### TEXT PROVIDED
Lindsay received 42.36% of the vote to Procaccino's 34.79%, a Liberal victory margin of 7.57%.[1] Marchi finished a distant third with 22.69%.
Background
Lindsay, a liberal originally elected in 1965 as a Republican with Liberal Party support, had lost the Republican primary to Marchi but still managed to be re-elected as a Liberal. Lindsay also received the independent ballot line. Procaccino also received the Civil Service ballot line, while Marchi received the Conservative Party ballot line.
Reflecting the three-way split in the race, with each candidate garnering double-digit support citywide, the five boroughs split between all 3 candidates. Lindsay scored a big victory in Manhattan with 67.1% of the vote, while also winning a narrow plurality in Queens with 36.3% of the vote. Procaccino won pluralities by small margins in Brooklyn and the Bronx. Marchi, a state senator from Staten Island, won that borough with 62.0% of the vote.
Lindsay would be sworn into his second and final term in January 1970.
John Lindsay, incumbent mayor since 1966 (Liberal - Independent)
John J. Marchi, state senator from Staten Island (Republican - Conservative)
Mario Procaccino, New York City Comptroller (Democratic - Civil Service Fusion)
Note: In one of the most unusual primary seasons since the conglomeration of greater New York, the incumbent Mayor (Lindsay) and a former incumbent (Robert F. Wagner Jr.) both lost their parties' primaries. Procaccino won with less than 33% of the vote against four opponents, which inspired the use of runoffs in future primaries. In the Democratic Primary, Norman Mailer and Jimmy Breslin, running under a platform of secession from the state, finished in fourth place.
Results
In the general election, Lindsay carried Manhattan (the only borough he had carried in losing the Republican primary to Marchi, 107,000 to 113,000) as he did in 1965, but he was only 4,000 votes ahead of giving first place in Queens to Procaccino. Turnout dropped to 2.4 million from 2.6 million in 1965. (In the same election, Lindsay's 1965 opponent Abe Beame was easily returned to his old job of Comptroller.)[2]
The Lindsay vote was 872,660 Liberal (36.5%) and 139,973 Independent (5.9%).

### TASK ITEM
According to the text on the mayoral election won by Lindsay, which ballot line did Marchi receive in addition to being the Republican candidate?

### DATA EXTRACT

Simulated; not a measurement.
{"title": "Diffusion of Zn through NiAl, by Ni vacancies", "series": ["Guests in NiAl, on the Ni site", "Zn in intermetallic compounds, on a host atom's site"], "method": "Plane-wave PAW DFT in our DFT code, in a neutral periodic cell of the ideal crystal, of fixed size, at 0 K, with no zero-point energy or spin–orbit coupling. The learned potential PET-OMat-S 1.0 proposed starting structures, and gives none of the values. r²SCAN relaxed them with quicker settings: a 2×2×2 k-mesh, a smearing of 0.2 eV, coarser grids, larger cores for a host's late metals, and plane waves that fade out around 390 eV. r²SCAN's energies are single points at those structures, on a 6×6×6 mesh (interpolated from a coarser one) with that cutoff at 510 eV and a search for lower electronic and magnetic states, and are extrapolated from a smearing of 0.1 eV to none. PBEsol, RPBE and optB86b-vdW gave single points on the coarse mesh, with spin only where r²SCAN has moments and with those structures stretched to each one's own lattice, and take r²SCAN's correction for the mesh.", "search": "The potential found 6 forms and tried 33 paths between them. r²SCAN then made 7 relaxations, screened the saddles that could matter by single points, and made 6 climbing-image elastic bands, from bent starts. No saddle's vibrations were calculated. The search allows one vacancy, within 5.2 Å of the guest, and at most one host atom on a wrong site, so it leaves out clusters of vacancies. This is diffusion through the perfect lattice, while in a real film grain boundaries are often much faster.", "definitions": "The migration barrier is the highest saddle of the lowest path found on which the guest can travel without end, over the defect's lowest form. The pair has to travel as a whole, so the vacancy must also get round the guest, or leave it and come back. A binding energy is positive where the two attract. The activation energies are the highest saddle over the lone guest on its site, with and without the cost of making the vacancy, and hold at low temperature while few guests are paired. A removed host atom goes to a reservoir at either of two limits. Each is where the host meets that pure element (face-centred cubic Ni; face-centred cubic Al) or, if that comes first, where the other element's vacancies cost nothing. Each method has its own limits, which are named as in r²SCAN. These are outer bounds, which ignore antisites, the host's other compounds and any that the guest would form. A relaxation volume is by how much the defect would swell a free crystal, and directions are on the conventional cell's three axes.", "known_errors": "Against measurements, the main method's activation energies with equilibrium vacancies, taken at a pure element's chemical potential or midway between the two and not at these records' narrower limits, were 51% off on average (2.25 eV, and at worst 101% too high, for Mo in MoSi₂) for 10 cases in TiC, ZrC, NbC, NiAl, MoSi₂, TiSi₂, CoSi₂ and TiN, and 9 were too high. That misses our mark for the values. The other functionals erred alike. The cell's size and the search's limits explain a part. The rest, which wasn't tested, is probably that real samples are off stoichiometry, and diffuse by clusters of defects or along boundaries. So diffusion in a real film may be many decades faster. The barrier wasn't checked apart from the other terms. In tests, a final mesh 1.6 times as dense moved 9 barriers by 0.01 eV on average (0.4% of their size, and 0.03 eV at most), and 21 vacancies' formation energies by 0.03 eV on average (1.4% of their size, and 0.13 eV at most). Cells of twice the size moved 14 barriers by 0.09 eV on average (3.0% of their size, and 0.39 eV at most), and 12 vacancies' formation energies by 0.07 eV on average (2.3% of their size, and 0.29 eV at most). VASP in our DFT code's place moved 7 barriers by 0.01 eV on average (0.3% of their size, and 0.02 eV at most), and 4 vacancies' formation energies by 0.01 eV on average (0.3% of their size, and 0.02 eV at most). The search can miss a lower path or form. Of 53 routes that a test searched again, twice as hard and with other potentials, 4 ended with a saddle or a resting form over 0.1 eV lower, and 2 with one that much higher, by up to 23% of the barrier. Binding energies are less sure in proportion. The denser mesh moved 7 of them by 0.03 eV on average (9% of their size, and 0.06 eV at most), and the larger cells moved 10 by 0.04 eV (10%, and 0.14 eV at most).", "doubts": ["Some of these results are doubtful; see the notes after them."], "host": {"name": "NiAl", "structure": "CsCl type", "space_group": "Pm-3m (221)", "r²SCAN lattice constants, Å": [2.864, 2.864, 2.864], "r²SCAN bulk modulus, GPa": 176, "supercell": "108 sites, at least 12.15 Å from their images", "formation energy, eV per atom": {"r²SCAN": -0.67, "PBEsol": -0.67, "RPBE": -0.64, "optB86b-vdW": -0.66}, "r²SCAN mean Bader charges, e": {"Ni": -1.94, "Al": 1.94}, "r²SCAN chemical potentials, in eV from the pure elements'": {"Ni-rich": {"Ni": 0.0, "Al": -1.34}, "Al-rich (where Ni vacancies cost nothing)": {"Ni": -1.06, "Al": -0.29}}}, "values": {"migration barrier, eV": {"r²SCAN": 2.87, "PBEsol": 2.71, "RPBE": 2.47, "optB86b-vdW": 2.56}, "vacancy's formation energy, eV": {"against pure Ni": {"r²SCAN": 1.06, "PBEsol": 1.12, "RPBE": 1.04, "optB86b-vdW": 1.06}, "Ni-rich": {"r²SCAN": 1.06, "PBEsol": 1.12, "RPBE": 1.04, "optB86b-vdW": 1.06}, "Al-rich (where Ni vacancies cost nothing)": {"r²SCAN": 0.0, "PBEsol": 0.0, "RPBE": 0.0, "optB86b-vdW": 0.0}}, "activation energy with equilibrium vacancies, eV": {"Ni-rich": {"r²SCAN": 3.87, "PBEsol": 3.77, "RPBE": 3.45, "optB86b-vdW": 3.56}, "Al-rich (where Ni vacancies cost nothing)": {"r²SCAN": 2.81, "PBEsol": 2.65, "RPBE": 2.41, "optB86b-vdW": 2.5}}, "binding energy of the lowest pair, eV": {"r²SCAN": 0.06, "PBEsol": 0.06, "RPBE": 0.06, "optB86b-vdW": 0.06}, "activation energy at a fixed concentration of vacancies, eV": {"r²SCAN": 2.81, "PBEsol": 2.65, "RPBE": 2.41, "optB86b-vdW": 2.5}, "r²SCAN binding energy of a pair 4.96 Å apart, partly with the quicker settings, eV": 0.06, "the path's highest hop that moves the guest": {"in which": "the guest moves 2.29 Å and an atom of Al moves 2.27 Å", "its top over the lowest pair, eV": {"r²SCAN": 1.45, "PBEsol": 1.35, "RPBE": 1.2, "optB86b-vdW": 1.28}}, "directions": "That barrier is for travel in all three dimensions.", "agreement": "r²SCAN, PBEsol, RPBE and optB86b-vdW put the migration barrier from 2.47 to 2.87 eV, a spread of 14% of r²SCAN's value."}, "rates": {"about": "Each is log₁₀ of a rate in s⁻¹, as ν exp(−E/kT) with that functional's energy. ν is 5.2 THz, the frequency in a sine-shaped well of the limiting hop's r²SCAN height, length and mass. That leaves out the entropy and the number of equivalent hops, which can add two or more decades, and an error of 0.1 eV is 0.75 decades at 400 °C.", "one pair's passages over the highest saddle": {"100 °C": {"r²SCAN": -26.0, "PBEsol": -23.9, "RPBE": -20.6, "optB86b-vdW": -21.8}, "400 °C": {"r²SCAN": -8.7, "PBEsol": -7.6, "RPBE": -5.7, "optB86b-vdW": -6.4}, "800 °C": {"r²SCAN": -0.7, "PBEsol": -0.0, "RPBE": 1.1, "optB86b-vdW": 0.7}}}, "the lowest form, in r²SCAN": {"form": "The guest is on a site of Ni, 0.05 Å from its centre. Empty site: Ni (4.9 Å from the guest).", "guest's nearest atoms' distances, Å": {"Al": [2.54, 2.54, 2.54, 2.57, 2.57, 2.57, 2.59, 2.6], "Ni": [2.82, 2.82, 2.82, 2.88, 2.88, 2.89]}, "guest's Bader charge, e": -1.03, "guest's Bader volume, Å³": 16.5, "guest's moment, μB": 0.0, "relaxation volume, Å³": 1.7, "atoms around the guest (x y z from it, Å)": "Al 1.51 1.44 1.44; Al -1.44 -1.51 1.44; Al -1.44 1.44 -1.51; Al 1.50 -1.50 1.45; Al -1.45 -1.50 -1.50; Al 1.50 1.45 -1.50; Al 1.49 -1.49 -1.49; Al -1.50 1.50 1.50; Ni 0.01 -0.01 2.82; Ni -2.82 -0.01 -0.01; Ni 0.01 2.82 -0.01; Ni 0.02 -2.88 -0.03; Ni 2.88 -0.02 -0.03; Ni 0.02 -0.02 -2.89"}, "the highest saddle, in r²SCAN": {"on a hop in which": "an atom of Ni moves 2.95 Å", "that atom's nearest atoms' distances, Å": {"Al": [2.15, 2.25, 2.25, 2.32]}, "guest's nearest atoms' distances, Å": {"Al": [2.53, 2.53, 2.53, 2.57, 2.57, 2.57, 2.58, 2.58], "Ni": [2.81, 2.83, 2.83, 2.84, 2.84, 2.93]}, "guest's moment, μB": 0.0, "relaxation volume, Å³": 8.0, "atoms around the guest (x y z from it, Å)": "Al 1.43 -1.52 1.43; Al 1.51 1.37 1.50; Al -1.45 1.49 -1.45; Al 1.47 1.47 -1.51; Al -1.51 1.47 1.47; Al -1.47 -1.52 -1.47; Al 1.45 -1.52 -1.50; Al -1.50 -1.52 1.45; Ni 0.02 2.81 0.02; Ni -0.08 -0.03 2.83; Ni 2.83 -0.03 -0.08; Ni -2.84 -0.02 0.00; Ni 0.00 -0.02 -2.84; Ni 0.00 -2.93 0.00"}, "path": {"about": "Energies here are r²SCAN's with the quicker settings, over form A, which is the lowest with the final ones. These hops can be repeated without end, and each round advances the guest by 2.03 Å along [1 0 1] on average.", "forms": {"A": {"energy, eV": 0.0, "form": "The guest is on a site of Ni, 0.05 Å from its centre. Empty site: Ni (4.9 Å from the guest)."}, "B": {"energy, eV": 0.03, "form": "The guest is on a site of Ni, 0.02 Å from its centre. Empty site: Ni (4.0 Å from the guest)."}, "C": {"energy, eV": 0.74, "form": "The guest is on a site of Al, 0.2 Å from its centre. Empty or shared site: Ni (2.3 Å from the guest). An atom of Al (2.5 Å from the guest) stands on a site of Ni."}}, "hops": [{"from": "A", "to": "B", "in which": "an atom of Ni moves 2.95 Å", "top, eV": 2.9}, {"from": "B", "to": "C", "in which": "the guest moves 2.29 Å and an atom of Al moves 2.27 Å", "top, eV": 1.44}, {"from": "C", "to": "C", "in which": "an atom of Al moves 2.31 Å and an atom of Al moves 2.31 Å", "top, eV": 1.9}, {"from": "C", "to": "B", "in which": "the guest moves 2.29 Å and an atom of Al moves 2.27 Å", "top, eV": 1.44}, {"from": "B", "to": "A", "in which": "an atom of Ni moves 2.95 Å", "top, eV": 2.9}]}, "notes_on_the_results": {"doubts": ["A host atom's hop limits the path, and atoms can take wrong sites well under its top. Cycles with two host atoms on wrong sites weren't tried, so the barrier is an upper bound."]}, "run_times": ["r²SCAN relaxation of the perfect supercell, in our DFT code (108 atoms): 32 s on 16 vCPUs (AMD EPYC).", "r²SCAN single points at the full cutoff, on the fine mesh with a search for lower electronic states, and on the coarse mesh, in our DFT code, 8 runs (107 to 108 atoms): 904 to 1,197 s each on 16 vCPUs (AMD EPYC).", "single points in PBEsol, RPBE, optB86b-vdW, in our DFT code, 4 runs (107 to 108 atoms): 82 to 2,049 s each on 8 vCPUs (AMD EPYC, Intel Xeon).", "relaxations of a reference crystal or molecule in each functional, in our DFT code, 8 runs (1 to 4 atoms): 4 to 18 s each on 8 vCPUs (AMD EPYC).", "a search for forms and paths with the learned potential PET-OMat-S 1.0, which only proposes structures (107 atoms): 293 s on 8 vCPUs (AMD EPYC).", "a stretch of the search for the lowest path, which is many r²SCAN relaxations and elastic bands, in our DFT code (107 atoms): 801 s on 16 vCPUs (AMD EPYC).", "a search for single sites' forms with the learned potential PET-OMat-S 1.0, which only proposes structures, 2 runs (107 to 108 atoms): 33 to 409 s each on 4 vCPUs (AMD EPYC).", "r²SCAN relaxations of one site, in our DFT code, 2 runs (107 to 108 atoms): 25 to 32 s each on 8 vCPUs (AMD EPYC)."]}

### EXERCISE RESULT
The Conservative Party ballot line.